The foregoing opinion is limited to the laws of the State of Maryland, and we do not express any opinion herein concerning any other law. We express no opinion as to the applicability or effect of federal or state securities laws, including the securities laws of the State of Maryland, or as to federal or state laws regarding fraudulent transfers. To the extent that any matter as to which our opinion is expressed herein would be governed by the laws of any jurisdiction other than the State of Maryland, we do not express any opinion on such matter. The opinion expressed herein is subject to the effect of any judicial decision which may permit the introduction of parol evidence to modify the terms or the interpretation of agreements.

 

The opinion expressed herein is limited to the matters specifically set forth herein and no other opinion shall be inferred beyond the matters expressly stated.

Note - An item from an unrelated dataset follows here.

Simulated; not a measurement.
{"step": "PtI* → Pt* + I*", "face": "PtSi(011)", "about": "Part of a network of reactions for the thermal atomic layer deposition of PtSi on itself. The slab was cut from the crystal at rev-vdW-DF2's lattice (a = 5.657, b = 3.626, c = 5.967 Å), and is 8.2 Å thick, with its lowest 50% of atoms held and Si outermost. In rev-vdW-DF2 it had the lowest surface energy of 37 endings of 9 low-index faces that aren't polar, each in its smallest cell, at chemical potentials midway between those of the film's equilibria with its two neighbouring solids. In rev-vdW-DF2's tests of this slab with Cl, CO and an adatom, a finer k-mesh than the energies' moved an energy of adsorption by up to 0.02 eV (1.4%), and more held layers by 0.11 eV (9.7%), where the percentages are of those energies' mean size.", "method": "Plane-wave PAW DFT in our DFT code. rev-vdW-DF2 made the structures and vibrations, from starts that learned potentials proposed, and r²SCAN+rVV10, optB88-vdW and RPBE are single points on those structures. optB88-vdW is close kin to rev-vdW-DF2, so their agreement shows little, and RPBE has no dispersion, so it binds large fragments too weakly. A star marks what is adsorbed. Each fragment is alone in its cell on a clean face, where a film that grows is crowded and rough. Energies are electronic, with no zero-point energy unless they say so. The slab is Pt48Si48, with its lowest 48 atoms held, in a cell of 1.58 nm² by 25 Å, with a dipole correction. Its k-mesh is 2×2 shifted for structures and 2×2 shifted for energies, which are extrapolated from a Gaussian smearing of 0.2 eV. Each energy had a search for lower electronic states. rev-vdW-DF2's also tested for a magnet, and the other methods have spin only where it found one. Reactants and products are each at their lowest found, and apart, from runs that aren't among those timed here. Atoms count as bonded within 1.22 times the sum of their covalent radii plus 0.1 Å, and hollows of different stacking aren't told apart.", "search": "The learned potential PET-MAD began 18 scans and 40 guesses with the bonds half made, and refined the lowest, which it also tried at 24 other places. Another learned potential climbed from 32 copies of the lowest tops. DFT tried 4 of the lowest paths, and a lower one may exist. Moves between sites and conformers are taken to be faster than the step. One calculator jumped between all these structures, which is the likely cause of any warning on its trajectory's energy.", "known_errors": ["Against 15 barriers of small molecules on Ru, Rh, Ir and NiAl, derived from measurements (three are those of functionals that match molecular beams, one of them RPBE), the mean absolute error was 0.41 eV (46% of the mean size) in rev-vdW-DF2, 0.50 (55%) in r²SCAN+rVV10, 0.35 (39%) in optB88-vdW and 0.16 (18%) in RPBE. On average rev-vdW-DF2 put the 7 from the gas 0.56 eV (77%) too low, the 5 splittings on the surface 0.29 eV (31%) too low and the 3 recombinations 0.28 eV (22%) too high. In rev-vdW-DF2, 29 differences between them of over 0.2 eV (0.87 on average) were 58% off, and 86% had the right sign. So rev-vdW-DF2 missed our pass mark (0.2 eV and 25%, with differences under 50% off and 85% right in sign). RPBE met it. Trends between faces are barely tested. No measured case had a halogen, a precursor or a large ligand, or was on Mo or a silicide.", "In all 26 whole reactions that were checked against tabulated enthalpies (of metal halides, carbonyls and RuO₄), all four methods put the way from the gaseous precursor to the film too far uphill, by a mean 1.6 to 1.9 eV a molecule (47% to 57% of the mean size). Their spread doesn't show this error, and how it's shared among the steps is unknown.", "A random 162 steps were searched again on PET-MAD alone, about three times as hard and from another seed. In rev-vdW-DF2 its top was over 0.1 eV lower (about 14% of a typical barrier) in 24, and that much higher in 11. Only 10 of the lower ones were converged saddles that lead to the products, and those were at most 0.5 eV lower.", "As a test of the program alone, VASP made r²SCAN+rVV10 single points on the same structures for 83 steps of smaller fragments without spin. Its barriers differed from our DFT code's by a mean 0.003 eV (0.5% of their mean size), and by at most 0.01."], "outcome": "The top is a saddle that was converged on DFT's forces, with a negative curvature along its mode. DFT relaxations from its two sides gave the structures before and after it.", "top_above_the_reactants_eV": {"rev-vdW-DF2": 0.22, "r²SCAN+rVV10": 0.2, "optB88-vdW": 0.24, "RPBE": 0.61, "range": "0.41 eV, 129% of their mean size (0.04 eV without RPBE)"}, "reaction_energy_eV": {"rev-vdW-DF2": 0.16, "r²SCAN+rVV10": 0.14, "optB88-vdW": 0.15, "RPBE": 0.5, "range": "0.36 eV, 152% of their mean size (0.02 eV without RPBE)", "signs": "agree"}, "rates": {"about": "By transition-state theory, at kT/h over the highest in free energy of the top and the two sides, with no tunnelling, diffusion or count of equivalent paths. Where two fragments meet, a constant is per site, and is to be multiplied by both coverages. The adsorbate's atoms vibrate harmonically on a rigid slab, with imaginary modes and those under 50 cm⁻¹ raised to that, which understates the entropy of what is loosely bound.", "°C": [200, 300, 400], "forward": {"rev-vdW-DF2_zero_point_change_to_the_top_eV": -0.01, "rev-vdW-DF2_prefactor_over_the_top_at_300_°C_per_s": "1.5e+12", "log10_rate_constant_per_s": {"rev-vdW-DF2": [9.9, 10.3, 10.6], "r²SCAN+rVV10": [10.1, 10.4, 10.7], "optB88-vdW": [9.7, 10.1, 10.5], "RPBE": [5.8, 6.9, 7.7], "range": [4.3, 3.5, 3.0], "range_without_RPBE": [0.4, 0.3, 0.2]}}, "backward": {"rev-vdW-DF2_zero_point_change_to_the_top_eV": -0.01, "rev-vdW-DF2_prefactor_over_the_top_at_300_°C_per_s": "1.9e+12", "log10_rate_constant_per_s": {"rev-vdW-DF2": [11.6, 11.8, 11.8], "r²SCAN+rVV10": [11.6, 11.7, 11.8], "optB88-vdW": [11.4, 11.6, 11.7], "RPBE": [11.2, 11.4, 11.5], "range": [0.4, 0.4, 0.3], "range_without_RPBE": [0.2, 0.2, 0.1]}}}, "in_rev-vdW-DF2": {"apart": {"PtI*": "Pt to 2 Pt and 2 Si", "Pt*": "Pt to 4 Pt and 2 Si", "I*": "I to 1 Si"}, "along_the_path": {"before": {"eV_against_the_top_on_the_structures_mesh": -0.15, "parting_Pt1–I2_Å": 2.73, "bonded": "Pt to 4 Pt and 2 Si; I to 1 Si"}, "top": {"eV_against_the_top_on_the_structures_mesh": 0.0, "parting_Pt1–I2_Å": 3.5, "bonded": "Pt to 4 Pt and 2 Si; I to 1 Si"}, "after": {"eV_against_the_top_on_the_structures_mesh": -0.13, "parting_Pt1–I2_Å": 4.72, "bonded": "Pt to 4 Pt and 2 Si; I to 1 Si"}}, "at_the_top": {"bonds_to_the_slab_Å": {"Pt1–Si(s)": [2.27, 2.42], "Pt1–Pt(s)": [2.79, 2.89, 2.9, 2.97], "I2–Si(s)": [2.53]}, "bader_charge_e": -1.15, "bader_charges_e": {"Pt1": -0.77, "I2": -0.37}, "work_function_eV": {"clean": 5.07, "with_it": 5.05}, "d_band_centre_of_the_bonded_atoms_when_clean_eV": -3.4, "largest_move_of_a_slab_atom_Å": 0.33, "wavenumbers_cm-1": "32i 39 64 102 127 129", "structure_Å": "Pt1 0.00 0.00 0.54; I2 2.48 -1.63 2.39; Si(s) -0.05 -0.09 -1.89; Pt(s) 0.83 -2.29 -1.16; Pt(s) 0.21 2.29 -1.22; Pt(s) 2.33 0.19 -0.99; Pt(s) -2.06 -1.35 -0.99; Si(s) -1.97 1.07 0.23; Si(s) 3.06 -1.96 -0.05"}}, "run_times": ["a search for a fragment's poses with the learned potential PET-MAD (98 atoms): 141 s on 16 vCPUs (Intel Xeon).", "a search for a step's saddles with the learned potential PET-MAD (98 atoms): 416 s on 16 vCPUs (AMD EPYC).", "rev-vdW-DF2 search for a saddle and its ends in our DFT code, with the learned potential PET-MAD choosing the steps, 2 runs (98 atoms): 636 to 1,170 s each on 16 vCPUs (AMD EPYC, Intel Xeon).", "rev-vdW-DF2 relaxation of a slab in our DFT code (96 atoms): 43 s on 16 vCPUs (AMD EPYC).", "rev-vdW-DF2 single point on a slab in our DFT code, with a search for lower electronic states, 3 runs (96 to 98 atoms): 25 to 956 s each on 16 vCPUs (AMD EPYC, Intel Xeon).", "r²SCAN+rVV10 single point on a slab in our DFT code, with a search for lower electronic states, 2 runs (96 to 98 atoms): 137 to 180 s each on 16 vCPUs (AMD EPYC).", "optB88-vdW single point on a slab in our DFT code, with a search for lower electronic states, 2 runs (96 to 98 atoms): 42 to 52 s each on 16 vCPUs (AMD EPYC).", "RPBE single point on a slab in our DFT code, with a search for lower electronic states, 2 runs (96 to 98 atoms): 25 to 34 s each on 16 vCPUs (AMD EPYC).", "searches for saddles and their ends with a learned potential, and not DFT (98 atoms): 13 s on one shared H100.", "rev-vdW-DF2 force constants of an adsorbate by finite differences in our DFT code (98 atoms): 236 s on 16 vCPUs (AMD EPYC)."]}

We assume no obligation to supplement this opinion if any applicable law changes after the date hereof or if we become aware of any fact that might change the opinion expressed herein after the date hereof.

 

This opinion is being furnished to you for submission to the Commission as an exhibit to the Company’s Current Report on Form 8-K relating to the Securities (the “Current Report”). We hereby consent to the filing of this opinion as an exhibit to the Current Report and to the use of the name of our firm therein. In giving this consent, we do not admit that we are within the category of persons whose consent is required by Section 7 of the 1933 Act.